The main idea is to abstract more information from the receptive field.
“As in CNN, filters from higher layers map to larger regions in original input. It generates a higher level concept by combining the lower level concepts from the layer below. Therefore, we argue that it would be beneficial to do a better abstraction on each local patch,before combining them into higher level concepts."
The method is to replace the GLM (generalized linear model) with a MLP (multilayer perceptron). Previously, CNN prefers to use linear filters followed by a nonlinear activation function. But this structure may impose some prior on the input data. In this article, the author use multilayer perceptron to extract feature on the local receptive field.
“Maxout Network imposes the prior that instances of a latent concept lie within a convex set in the input space.”
“Given no priors about the distributions of the latent concepts, it is desirable to use a universal function approximator for feature extraction of the local patches, as it is capable of approximating more abstract representations of the latent concepts.”
Another trick to prevent overfitting is, in this article, using global average pooling instead of fully connected layer.
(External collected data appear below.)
First-principles data

Formula & Space group & Theory & Result \\
\hline
KOsSbO6 & Imma & DFT (r2SCAN) & nearest neighbours (Os–O) 1.90 Å; nearest neighbours (Sb–O) 1.96 Å; nearest neighbours (K–O) 2.95 Å \\
Sc8CSe4S3 & R-3m & DFT (r2SCAN) & resistivity times mean free path along worst axis 38.4 ×10⁻¹⁶ Ω m² \\
Na2AgMgBr5 & Cmc21 & r²SCAN with spin–orbit coupling & valence spin splitting 0.00 meV; valence spin splitting coefficient α 0.12 eV Å; conduction spin splitting 0.00 meV \\
C5H9LiO2 & P21/c & hybrid DFT (HSE06) & computed band gap 7.08 eV \\
C6H5Br3Se & C2/c & r²SCAN with spin–orbit coupling & valence spin splitting 0.00 meV; valence spin splitting coefficient α 0.00 eV Å; conduction spin splitting 0.00 meV; conduction spin splitting coefficient α 0.00 eV Å \\
YIrIn2 & Cmcm & DFT (r2SCAN) & unscreened plasma energy of free electrons 4.28 eV; least unscreened plasma energy over polarisations 3.81 eV; lowest plasmon 12.71 eV; sunlight absorbed by an opaque piece 45 %; daylight through a 10 nm film 26 %; width of hyperbolic range 0.00 eV \\
CsAg2ZrCl8 & P-1 & r²SCAN+rVV10 & volume 27.0 Å³ per atom \\
CaLuF5 & C2/c & DFT (r2SCAN) & electron density of states mass 0.72 m_e; effective density of conduction states at 300 K 1.5e+19 per cm³; distance to the next conduction band 0.70 eV; hole mass 23 m_e; hole density of states mass 21 m_e; effective density of valence states at 300 K 2.4e+21 per cm³ \\
BaPd2GaAl2 & Cmcm & DFT (r2SCAN) & electrons per atom (filled shells, Ba 5p) 5.9; band centre from the Fermi level (filled shells, Ba 5p) -13.75 eV; electrons per atom (filled shells, Pd 4d) 9.3; band centre from the Fermi level (filled shells, Pd 4d) -3.72 eV; electrons per atom (filled shells, Ga 4s) 1.1; band centre from the Fermi level (filled shells, Ga 4s) -6.78 eV \\
Rh2CuGa & Fm-3m & DFT (r2SCAN) & electrons per atom (filled shells, Rh 4d) 8.4; band centre from the Fermi level (filled shells, Rh 4d) -2.31 eV; electrons per atom (filled shells, Cu 3d) 9.7; band centre from the Fermi level (filled shells, Cu 3d) -2.44 eV; electrons per atom (filled shells, Ga 4s) 1.2; band centre from the Fermi level (filled shells, Ga 4s) -7.07 eV \\
SrFeO3 & P21/m & r²SCAN+U shifted to the HSE06 gap & refractive index at 589 nm (at 11° from c) 2.01; refractive index at 589 nm (along b) 2.90; refractive index at 589 nm (at 32° from a) 2.49 \\
YbPb2P2 & R-3m & r²SCAN+rVV10 & nearest neighbours (Pb–P) 2.77 Å; nearest neighbours (Yb–P) 2.85 Å \\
Formula	Symmetry	Functional	Remark	ΔHf [eV atom⁻¹]
intermetallic ZrTiV3Pt	#160	HSE06 hybrid DFT	-	-0.4
LiBa4Ta3O12 (lithium barium tantalum oxide)	#229	AM05	doubtful: it includes the strain energy of another functional's geometry	-2.9
intermetallic LuCoAl4	#63	PET-OMat-S (machine-learned potential)	-	-0.5
Ta2NbWCo8	P-4m2	MS2	doubtful: it includes the strain energy of another functional's geometry	-0.1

Simulation summary

According to r²SCAN+rVV10, cubic CsInI₃ (Pm-3m) has a volumetric mass density of 4.74 g/cm³, an energy relative to competing phases of 21 meV atom⁻¹, a cohesive energy (E_coh) of 2.64 eV/atom and a density of states at the Fermi energy of 0.22 per eV per atom.

At the r²SCAN+rVV10 level, tetragonal UMnPO (P4/nmm) shows a volumetric mass density of 9.17 g/cm³, an energy relative to competing phases of -35 meV atom⁻¹, a cohesive energy (E_coh) of 5.93 eV/atom and a density of states at the Fermi energy of 0.25 per eV per atom.

At the r²SCAN+D4 level, monoclinic POCl₂F (P2₁/c) shows a volumetric mass density of 2.14 g/cm³ and an energy relative to competing phases of 10 meV atom⁻¹.

At the r²SCAN+U level, NiMn8Cl18 (P-3m1) shows a volumetric mass density of 3.10 g/cm³ and an energy relative to competing phases of 25 meV atom⁻¹.

At the r²SCAN+D4 level, triclinic Rh₂TeBr₄Cl (P-1) shows a volumetric mass density of 5.69 g/cm³.

According to r²SCAN, rhombohedral Li₆Ca₃Mg₂O₈ (R3m) has a volumetric mass density of 2.94 g/cm³ and a cohesive energy (E_coh) of 4.73 eV/atom.

At the r²SCAN+rVV10 level, rhombohedral Ge₂AsTe₂ (R-3m) shows a volumetric mass density of 6.00 g/cm³, an energy relative to competing phases of 40 meV atom⁻¹, a cohesive energy (E_coh) of 3.26 eV/atom and a density of states at the Fermi energy of 0.11 per eV per atom.

At the r²SCAN level, tetragonal HfNiAu (I4mm) shows a volumetric mass density of 14.88 g/cm³, a cohesive energy (E_coh) of 5.36 eV/atom and a density of states at the Fermi energy of 0.34 per eV per atom.

According to r²SCAN, tetragonal MnIr₃Pt₂Cu₂ (P4/mmm) has a volumetric mass density of 17.29 g/cm³, a cohesive energy (E_coh) of 5.66 eV/atom and a density of states at the Fermi energy of 0.605 per eV per atom.

According to r²SCAN+rVV10, tetragonal Cs₂BaI₄ (I-42d) has a volumetric mass density of 4.63 g/cm³ and a cohesive energy (E_coh) of 3.28 eV/atom. When Cs2BaI4 (phase not stated) is measured, the density is 4.5 g/cm³ (Eu-doped).

At the optB86b-vdW level, orthorhombic LuOCl (Pmmn) shows a volumetric mass density of 6.02 g/cm³ and an energy relative to competing phases of 66 meV atom⁻¹.

According to GGA-PBE, tetragonal W₃BeB (P4/nmm) has a volumetric mass density of 15.57 g/cm³, an energy relative to competing phases of 89 meV atom⁻¹, a cohesive energy (E_coh) of 7.19 eV/atom and a density of states at the Fermi energy of 0.40 per eV per atom.

According to r²SCAN, hexagonal KPtAs (P6₃/m) has a volumetric mass density of 6.72 g/cm³, an energy relative to competing phases of -54 meV atom⁻¹, a cohesive energy (E_coh) of 3.72 eV/atom and a density of states at the Fermi energy of 0.56 per eV per atom.

At the r²SCAN level, CeNi3B2 (P6/mmm) shows a volumetric mass density of 8.23 g/cm³, an energy relative to competing phases of 103 meV atom⁻¹, a cohesive energy (E_coh) of 5.43 eV/atom and a density of states at the Fermi energy of 0.75 per eV per atom.

At the r²SCAN level, α-ZrNI (Pmmn) shows a volumetric mass density of 5.09 g/cm³, an energy relative to competing phases of -140 meV atom⁻¹ and a cohesive energy (E_coh) of 5.56 eV/atom. Experiment gives it a density of 5.31 g/cm³ (FeOCl type, X-ray density, X-ray powder diffraction).

At the r²SCAN+rVV10 level, Na3AuPb4 (Pmmn) shows a volumetric mass density of 7.69 g/cm³, an energy relative to competing phases of 22 meV atom⁻¹, a cohesive energy (E_coh) of 2.66 eV/atom and a density of states at the Fermi energy of 0.21 per eV per atom.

“One advantage of global average pooling over the fully connected layers is that itis more native to the convolution structure by enforcing correspondences between feature maps and categories. Thus the feature maps can be easily interpreted as categories confidence maps. Another advantages is that there is no parameter to optimize in the global average pooling thus overfitting is avoided at this layer. Futhermore, global average pooling sums out the spatial information, thus it is more robust to spatial translations of the input.”